1)     Nonlinear behaviour. Straightforward upscaling has been successful for ideal, mostly linear systems, but not for intrinsically nonlinear systems. The latter, however, are much more relevant for most practical applications (e.g. plasticity and damage in materials, diffusiondriven microstructure evolution, stress-driven martensitic transformations, etc.).

2)     Defects. Elegant existing theories for perfect crystals (e.g. employing the Cauchy–Born rule) cannot be applied for real materials since they contain defects which, e.g., cause scattering of waves.

3)     Discreteness. Many phenomena are carried at the atomic scale or larger scales by subsequent discrete events. Under large deformations, plasticity with localized and intermittent dynamics occurs and cannot be understood without scale transitions.

4)     Interfaces and surfaces. Interfacial properties are governed by processes that are active in very small volumes, but strongly affect the overall behavior of many materials, in particular those with layered microstructures, or in granular materials, due to the peculiar interaction of dissipation in the bonded layers and (de-)adhesion at the interfaces.

5)     Non-affinity. In many systems, like granular materials or biophysical networks, the local

6)     motion of particles or domains is non-affine and there exists no theory that takes this into account on the macro-scale.

7)     Time-dependent behavior. The prediction of the collective behavior of different phases, each with its own time-dependent behavior, requires proper scale transitions (e.g. upscaling viscoelastic effects in a multi-phase microstructure towards macroscopic time-dependent models).


Even though length scales are typically tightly coupled to the time scales of the physical processes taking place at that scale, current coarse-graining or homogenization procedures generally do not involve coarse-graining of time scales. Time scale transitions form the biggest challenge in the field by themselves: Discrete, fast events have to end in a coarse grained time-like approach that handles much larger time variations. A few statistical physics-based approaches have been proposed very recently in order to upscale quantities in space as well as in time, but these are limited to special cases.

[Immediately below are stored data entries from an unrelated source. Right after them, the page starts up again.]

Simulation summary

With harmonic transition-state theory on rev-vdW-DF2, we obtain for the loss of one H atom from adsorbed CH2NH to the Al/Ni-terminated NiAl(110) surface, leaving CH2N* and H* (remark: this method missed its lab check on barriers) a log10 of the forward rate constant in s⁻¹ (200 °C) of 4.7, a log10 of the forward rate constant in s⁻¹ (300 °C) of 6.3, a log10 of the forward rate constant in s⁻¹ (400 °C) of 7.4, a log10 of the backward rate constant in s⁻¹ (300 °C, per site at unit coverages) of 2.0 and a log10 of the reaction probability per collision from the gas (300 °C) of -1.8. With harmonic transition-state theory on RPBE//rev-vdW-DF2, we obtain for the reaction CH3CH* → CH3C* + H* on Si-terminated HfSi(210) (axes b < c < a) a log10 of the forward rate constant in s⁻¹ (200 °C) of 2.6, a log10 of the forward rate constant in s⁻¹ (300 °C) of 4.5, a log10 of the forward rate constant in s⁻¹ (400 °C) of 5.8 and a log10 of the backward rate constant in s⁻¹ (300 °C, per site at unit coverages) of 7.2. With harmonic transition-state theory on optB88-vdW//rev-vdW-DF2, we obtain for the reaction BC* → B* + C* on Si-terminated tetragonal MoSi2(112) (remark: the same calculation in rev-vdW-DF2 missed its lab check on barriers; the saddle has no imaginary mode on a rigid slab; the surface itself rearranges) a log10 of the forward rate constant in s⁻¹ (200 °C) of -5.7, a log10 of the forward rate constant in s⁻¹ (300 °C) of -2.4 and a log10 of the forward rate constant in s⁻¹ (400 °C) of -0.1. With harmonic transition-state theory on r2SCAN+rVV10//rev-vdW-DF2, we obtain for CH3CH2CH2C* → CH3CH2CHC* + H* on the Si-terminated tetragonal WSi2(112) surface (remark: the same calculation in rev-vdW-DF2 missed its lab check on barriers) a log10 of the forward rate constant in s⁻¹ (200 °C) of 2.3, a log10 of the forward rate constant in s⁻¹ (300 °C) of 4.2, a log10 of the forward rate constant in s⁻¹ (400 °C) of 5.6 and a log10 of the backward rate constant in s⁻¹ (300 °C, per site at unit coverages) of 3.8. Calculations on Ti(CH3)2* → Ti(CH3)* + CH3* on N/Ti-terminated TiN(100) with harmonic transition-state theory on RPBE//rev-vdW-DF2 yield a log10 of the forward rate constant in s⁻¹ (200 °C) of 1.1, a log10 of the forward rate constant in s⁻¹ (300 °C) of 3.5, a log10 of the forward rate constant in s⁻¹ (400 °C) of 5.2 and a log10 of the backward rate constant in s⁻¹ (300 °C, per site at unit coverages) of 13.1. Calculations on CH2C(O)CHCC(CC)CC* → CH2C(O)CHCC(C)CC* + C* on Ru(10-11) with harmonic transition-state theory on rev-vdW-DF2 (remark: this method missed its lab check on barriers) yield a log10 of the forward rate constant in s⁻¹ (200 °C) of 3.0, a log10 of the forward rate constant in s⁻¹ (300 °C) of 4.8, a log10 of the forward rate constant in s⁻¹ (400 °C) of 6.0 and a log10 of the backward rate constant in s⁻¹ (300 °C, per site at unit coverages) of -2.0. With harmonic transition-state theory on r2SCAN+rVV10//rev-vdW-DF2, we obtain for the dissociation of BH2N(C(CH3)(NCH(CH3)2))(CH(CH3)2)* into BHN(C(CH3)(NCH(CH3)2))(CH(CH3)2)* and H* on the Cu(111) surface (remark: the same calculation in rev-vdW-DF2 missed its lab check on barriers) a log10 of the forward rate constant in s⁻¹ (200 °C) of 7.7, a log10 of the forward rate constant in s⁻¹ (300 °C) of 8.7, a log10 of the forward rate constant in s⁻¹ (400 °C) of 9.4, a log10 of the backward rate constant in s⁻¹ (300 °C, per site at unit coverages) of 10.4 and a log10 of the reaction probability per collision from the gas (300 °C) of 0.0. Calculations on the dissociation of adsorbed BHF into adsorbed BF and H on Rh(211) with harmonic transition-state theory on r2SCAN+rVV10//rev-vdW-DF2 (remark: the same calculation in rev-vdW-DF2 missed its lab check on barriers; the saddle is mainly another motion than the bond's breaking; the slab's lower magnetic state isn't used) yield a log10 of the forward rate constant in s⁻¹ (200 °C) of 12.4, a log10 of the forward rate constant in s⁻¹ (300 °C) of 12.5, a log10 of the forward rate constant in s⁻¹ (400 °C) of 12.5 and a log10 of the backward rate constant in s⁻¹ (300 °C, per site at unit coverages) of -2.3. With harmonic transition-state theory on optB88-vdW//rev-vdW-DF2, we obtain for the reaction CH3CCHC(CH3)O* → CH3CCHC(CH2)O* + H* on Mo(110) (remark: the same calculation in rev-vdW-DF2 missed its lab check on barriers) a log10 of the forward rate constant in s⁻¹ (200 °C) of 7.3, a log10 of the forward rate constant in s⁻¹ (300 °C) of 8.2, a log10 of the forward rate constant in s⁻¹ (400 °C) of 8.9 and a log10 of the backward rate constant in s⁻¹ (300 °C, per site at unit coverages) of 3.5. Calculations on the reaction Co(EtCp)* → Co* + (EtCp)* on Al/Co-terminated CoAl(110) with harmonic transition-state theory on rev-vdW-DF2 (remark: this method missed its lab check on barriers; DFT didn't follow the whole path) yield a log10 of the forward rate constant in s⁻¹ (200 °C) of -1.8, a log10 of the forward rate constant in s⁻¹ (300 °C) of 0.7 and a log10 of the forward rate constant in s⁻¹ (400 °C) of 2.4. With harmonic transition-state theory on r2SCAN+rVV10//rev-vdW-DF2, we obtain for the reaction EtCpH* → (EtCp)* + H* on Si-terminated NiSi2(111) (EtCpH: 1-ethylcyclopentadiene) (remark: the same calculation in rev-vdW-DF2 missed its lab check on barriers) a log10 of the forward rate constant in s⁻¹ (200 °C) of 4.0, a log10 of the forward rate constant in s⁻¹ (300 °C) of 5.8, a log10 of the forward rate constant in s⁻¹ (400 °C) of 7.1, a log10 of the backward rate constant in s⁻¹ (300 °C, per site at unit coverages) of 5.2 and a log10 of the reaction probability per collision from the gas (300 °C) of -0.1. Calculations on the reaction CH3C(CH2)NH* → CH3C(CH2)N* + H* on Ni/Si-terminated NiSi(111) with harmonic transition-state theory on rev-vdW-DF2 (remark: this method missed its lab check on barriers) yield a log10 of the forward rate constant in s⁻¹ (200 °C) of -0.2, a log10 of the forward rate constant in s⁻¹ (300 °C) of 2.1, a log10 of the forward rate constant in s⁻¹ (400 °C) of 3.8 and a log10 of the backward rate constant in s⁻¹ (300 °C, per site at unit coverages) of 0.5. With harmonic transition-state theory on RPBE//rev-vdW-DF2, we obtain for HCN(ads) → CN(ads) + H(ads) on Si-terminated TaSi2(10-12) (remark: the surface itself rearranges) a log10 of the forward rate constant in s⁻¹ (200 °C) of 3.5, a log10 of the forward rate constant in s⁻¹ (300 °C) of 5.3, a log10 of the forward rate constant in s⁻¹ (400 °C) of 6.6, a log10 of the backward rate constant in s⁻¹ (300 °C, per site at unit coverages) of 7.4 and a log10 of the reaction probability per collision from the gas (300 °C) of -1.7. With harmonic transition-state theory on r2SCAN+rVV10//rev-vdW-DF2, we obtain for the dissociation of adsorbed SiH2F into adsorbed SiHF and H on Ir(211) (remark: the same calculation in rev-vdW-DF2 missed its lab check on barriers; a pose with a barely broken bond is lower; the saddle is mainly another motion than the bond's breaking) a log10 of the forward rate constant in s⁻¹ (200 °C) of 11.6, a log10 of the forward rate constant in s⁻¹ (300 °C) of 11.9 and a log10 of the forward rate constant in s⁻¹ (400 °C) of 12.1. With harmonic transition-state theory on rev-vdW-DF2, we obtain for the decomposition Pt(CH3)2(CO)2* → Pt(CH2)(CH3)(CO)2* + H* over Si-terminated PtSi(011), indexed with b < a < c (remark: this method missed its lab check on barriers; the barrier may be too low, as DFT didn't follow the whole path; it probably has a faster way to split) a log10 of the forward rate constant in s⁻¹ (200 °C) of 6.0, a log10 of the forward rate constant in s⁻¹ (300 °C) of 7.0, a log10 of the forward rate constant in s⁻¹ (400 °C) of 7.8, a log10 of the backward rate constant in s⁻¹ (300 °C, per site at unit coverages) of -0.7 and a log10 of the reaction probability per collision from the gas (300 °C) of -0.1. Calculations on SiBr2(a) → SiBr(a) + Br(a) on the Si-terminated (111) face of TiSi2, Strukturbericht C54 with harmonic transition-state theory on r2SCAN+rVV10//rev-vdW-DF2 (remark: the same calculation in rev-vdW-DF2 missed its lab check on barriers) yield a log10 of the forward rate constant in s⁻¹ (200 °C) of 7.1, a log10 of the forward rate constant in s⁻¹ (300 °C) of 8.1, a log10 of the forward rate constant in s⁻¹ (400 °C) of 8.8, a log10 of the backward rate constant in s⁻¹ (300 °C, per site at unit coverages) of 8.3 and a log10 of the reaction probability per collision from the gas (300 °C) of 0.0. Calculations on CH2NH(ads) → CHNH(ads) + H(ads) on Si-terminated CoSi2(111) with harmonic transition-state theory on RPBE//rev-vdW-DF2 yield a log10 of the forward rate constant in s⁻¹ (200 °C) of 4.5, a log10 of the forward rate constant in s⁻¹ (300 °C) of 6.1, a log10 of the forward rate constant in s⁻¹ (400 °C) of 7.2, a log10 of the backward rate constant in s⁻¹ (300 °C, per site at unit coverages) of 6.5 and a log10 of the reaction probability per collision from the gas (300 °C) of -4.7. Calculations on the bond scission of adsorbed Ti(C2H4)I3 that gives TiI3* and C2H4* on the Al-terminated (110) surface of Al3Ti with harmonic transition-state theory on r2SCAN+rVV10//rev-vdW-DF2 (remark: the same calculation in rev-vdW-DF2 missed its lab check on barriers; may include the slab's own magnetism; the program warned about an electronic state) yield a log10 of the forward rate constant in s⁻¹ (200 °C) of 8.9, a log10 of the forward rate constant in s⁻¹ (300 °C) of 9.7, a log10 of the forward rate constant in s⁻¹ (400 °C) of 10.2 and a log10 of the backward rate constant in s⁻¹ (300 °C, per site at unit coverages) of 11.4. Calculations on the reaction Mo(N(CH3)2)3(NH2)* → Mo(N(CH3)2)3(NH)* + H* on Mo/N-terminated β-Mo2N(001) with harmonic transition-state theory on r2SCAN+rVV10//rev-vdW-DF2 (remark: the same calculation in rev-vdW-DF2 missed its lab check on barriers) yield a log10 of the forward rate constant in s⁻¹ (200 °C) of 4.9, a log10 of the forward rate constant in s⁻¹ (300 °C) of 6.4, a log10 of the forward rate constant in s⁻¹ (400 °C) of 7.4 and a log10 of the backward rate constant in s⁻¹ (300 °C, per site at unit coverages) of 0.6. Calculations on CCCCC* → CCCC* + C* on Co/Si-terminated CoSi(100) with harmonic transition-state theory on optB88-vdW//rev-vdW-DF2 (remark: the same calculation in rev-vdW-DF2 missed its lab check on barriers; the saddle has no imaginary mode on a rigid slab; the barrier may be too low, as DFT didn't follow the whole path) yield a log10 of the forward rate constant in s⁻¹ (200 °C) of -3.0, a log10 of the forward rate constant in s⁻¹ (300 °C) of -0.2 and a log10 of the forward rate constant in s⁻¹ (400 °C) of 1.7. With harmonic transition-state theory on rev-vdW-DF2, we obtain for *CH3C → *CH3 + *C on δ-Ni2Si(100) (Ni-terminated, cell axes b < a < c) (remark: this method missed its lab check on barriers) a log10 of the forward rate constant in s⁻¹ (200 °C) of 0.3, a log10 of the forward rate constant in s⁻¹ (300 °C) of 2.7, a log10 of the forward rate constant in s⁻¹ (400 °C) of 4.3 and a log10 of the backward rate constant in s⁻¹ (300 °C, per site at unit coverages) of 8.6. With harmonic transition-state theory on RPBE//rev-vdW-DF2, we obtain for the reaction HI* → H* + I* on Al-terminated γ-TiAl(110) (remark: the path may rise further; only an estimate, as no saddle converged) a log10 of the forward rate constant in s⁻¹ (200 °C) of 13.0, a log10 of the forward rate constant in s⁻¹ (300 °C) of 13.1, a log10 of the forward rate constant in s⁻¹ (400 °C) of 13.1, a log10 of the backward rate constant in s⁻¹ (300 °C, per site at unit coverages) of 0.3 and a log10 of the reaction probability per collision from the gas (300 °C) of -1.9. With harmonic transition-state theory on rev-vdW-DF2, we obtain for the reaction Rh(C2H5)Cl2* + H* → RhCl2* + C2H6* on Al/Rh-terminated RhAl(110) (remark: this method missed its lab check on barriers) a log10 of the forward rate constant in s⁻¹ (200 °C, per site at unit coverages) of 4.8, a log10 of the forward rate constant in s⁻¹ (300 °C, per site at unit coverages) of 6.4, a log10 of the forward rate constant in s⁻¹ (400 °C, per site at unit coverages) of 7.5 and a log10 of the backward rate constant in s⁻¹ (300 °C, per site at unit coverages) of 2.5. Calculations on the reaction W((CH3)3CN)2(N(CH3)2)2* → W((CH3)3CN)2(CH3NCH2)(N(CH3)2)* + H* on W(110) with harmonic transition-state theory on RPBE//rev-vdW-DF2 yield a log10 of the forward rate constant in s⁻¹ (200 °C) of 4.7, a log10 of the forward rate constant in s⁻¹ (300 °C) of 6.1, a log10 of the forward rate constant in s⁻¹ (400 °C) of 7.1, a log10 of the backward rate constant in s⁻¹ (300 °C, per site at unit coverages) of -4.4 and a log10 of the reaction probability per collision from the gas (300 °C) of -11.9.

First-principles data

1. PdNiGeSi [P21/m], (001) surface, 18.0 Å film: PBEsol work function Φ 4.6 eV
2. MoPAs [Cmc2_1], (010) face, d_slab = 11.6 Å: RPBE work function Φ 4.6 eV
3. CoRh [R-3m], (11-20) face, d_slab = 6.5 Å: PBEsol work function Φ 4.6 eV
4. In4CuAg [I422], (100) face, d_slab = 13.5 Å: PBEsol work function Φ 4.1 eV
5. Co9WTa2 [R-3m], (0001) face, d_slab = 18.4 Å: PBEsol work function Φ 5.0 eV
6. alpha-titanium(III) bromide, 2D slab, 1L: PBE+D3(BJ) work function Φ 5.0 eV
7. anti-CdI2-type disilver oxide, (11-20) face, d_slab = 7.7 Å: LDA work function Φ 5.5 eV
8. MoWN [P2/m], (110) face, d_slab = 9.9 Å: PBE work function Φ 4.1 eV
{"compound": "YSc2AlN4", "space_group": "No. 65", "method": "hybrid DFT (HSE06)", "calculated smallest direct gap [eV]": 1.262}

Computed values

4H-SiC (space group P63mc), -0.8% uniaxial strain along [0001]; DFT (PBE); mean atomic volume: 10.5 Å³/atom; vs measured: unstrained SiC (R3m): volume 10.36 Å³/atom (diffraction)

Simulation summary

A Zn atom (bonded to 5 O; 3.58 Å from the defect) at interstitial H (charge -1; as a hydroxyl; nearest metals Zn at 2.5 Å, Zn at 2.5 Å, Ga at 2.7 Å, In at 2.9 Å and Ga at 3.0 Å) in glassy InGaZnO4 was studied in HSE06 on r2SCAN geometries (remark: such values missed their lab check; a learned potential made the glass; it may ionize in a larger cell; metals trap two of the electrons, and in HSE06 such forms are almost never as stable as charge +1), where its C_Q(⁶⁷Zn) equals 28.5 MHz.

Finally, very often, a physical phenomenon is governed by mechanisms at nested length or time scales (e.g. fracture). In that case, subsequent scale transitions are needed to go from the smallest relevant scale to the macroscopic scale via intermediate ones. The identification of the different scales of interest in this transition process is a challenge on its own.



In this workshop, we aim to identify (with daily focus) different approaches for

1. spatial scale transitions,

2. temporal scale transitions,

3. scale transitions with space-time interactions, and

4. transitions from discrete to continuous theories.


By inviting people from different disciplines like mathematics, physics, engineering and material science, we intend to identify and unravel generic concepts and methodologies that have been developed for certain classes of materials, processes and properties, offering a potential for other disciplines and applications as well.


One main goal of this workshop is thus to bring together researchers of all fields with a research focus on scale transitions, since the work on various materials is often done independently in different disciplines, and researchers do often not know each other across the fields. Many of the invited colleagues would typically know less than half of the other participants (cf. section Participation). On the other hand there is a clear consensus among all participants who agreed to attend that getting to know these colleagues and their work will be beneficial.